It’s no secret that corporations have an outsized influence on American politics, but the ways in which they wield power can be difficult to untangle. In his research on climate and clean energy policymaking at the state level, School of Liberal Arts Assistant Professor Joshua Basseches seeks to understand the hand that businesses, specifically investor-owned utilities (IOUs), have in shaping the laws that affect the future of our planet. His recent findings, published in the peer-reviewed journal Politics & Society, are key to understanding business power and the challenges to equitable climate policymaking going forward.
The research article, titled “Who Pays for Environmental Policy? Business Power and the Design of State-Level Climate Policies,” focuses on three state climate leaders — California, Massachusetts, and Oregon — and policies that cap greenhouse gasses and transition a percentage of electricity usage to renewable energy sources. Through examination and analysis of policy texts, archival documents, and over a hundred policy-focused interviews, Basseches found that while design and implementation varied, the power of IOUs in influencing these policies was indisputable. IOUs, for example, successfully lobbied for provisions that shifted the costs and risks associated with clean energy onto electricity consumers — and away from the utilities themselves.
“In thinking about climate policy particularly,” Basseches writes, “it is important not only to assess policy design in terms of environmental strength but also in terms of who pays; that is, how are the short-term costs of the transition to a clean energy economy distributed among stakeholders?”
Basseches is the David and Jane Flowerree Assistant Professor of Environmental Studies and Public Policy, a professorship created within the School of Liberal Arts to address the climate crisis, and a joint appointment designed to reinforce the environmental studies program through its connection with social sciences.
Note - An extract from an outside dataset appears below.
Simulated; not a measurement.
{"formula": "Ce5Ga2Ge", "space_group": "I4/mcm", "property": "a calculation that gave no result", "of": {"calculation": "magnetocrystalline anisotropy", "settings": {"functional": "r2SCAN", "self-consistent": false}}, "method": {"name": "magnetocrystalline anisotropy, for the crystal as relaxed in r²SCAN", "program": "dft"}, "notes": ["The remaining notes are on the crystal's structure and ground state.", "r²SCAN leaves the 4f electron of trivalent Ce at the Fermi level, which can make an insulator a metal. A partly filled 4f shell has several states in r²SCAN, and a calculation can end in one that is up to 0.1 eV per atom above the lowest.", "r²SCAN can give a metal moments that are too large, or that the real one lacks, and can choose the wrong order."], "caution": "The crystal's structure or ground state is in some doubt; see the notes after the results.", "structure": {"cell": {"a": 8.143, "c": 12.591}, "sites": [["Ce", "4c", 0, 0, 0], ["Ce", "16l", 0.1772, 0.6772, 0.1593], ["Ga", "8h", 0.3834, 0.8834, 0], ["Ge", "4a", 0, 0, 0.25]], "relaxed_in": "r²SCAN", "starting_structure": "a calculated one from the Materials Project"}, "ground_state": {"method": "r²SCAN", "program": "dft", "energy_above_hull_meV_per_atom": 20, "magnetic_order": "ferromagnetic", "kind_of_order_is_decided_in_this_method": false}, "notes_on_the_results": {"notes": ["The anisotropy is not settled, since the spins' response to spin–orbit coupling could not be solved.", "The remaining notes are on the crystal's structure and ground state.", "The magnetic order is undecided, since the states that were compared may fill their orbitals differently."]}, "run_times": {"this_calculation": ["r²SCAN single point with force-theorem magnetic anisotropy, stopped by an error (16 atoms, 5×5×5 k-mesh, spin-polarised): 2.3 min on 16 vCPUs (AMD EPYC)."]}}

Research for the Politics & Society article is a piece of a longer book Basseches is writing, one that involves research in seven states in total. The additional states are Republican-led, and all seven vary in energy production levels, particularly the production of fossil fuels. With this diverse range of states, Basseches explains, “the book will be able to tease apart the importance of utilities’ preferences relative to other factors, like political partisanship and energy economy.”
“I’ve always been interested in how public policy is made — who gets a seat at the table and who doesn’t, and how seats at the table are used.” Central to the future of climate policy design is understanding who influences those decisions, and why. “When it comes to shaping electricity policy, investor-owned utilities are the single most influential type of interest group,” Basseches explains. “My research lends important insights into what is important to them politically and economically, and how they might be re-approached to be better partners in the clean energy transition.”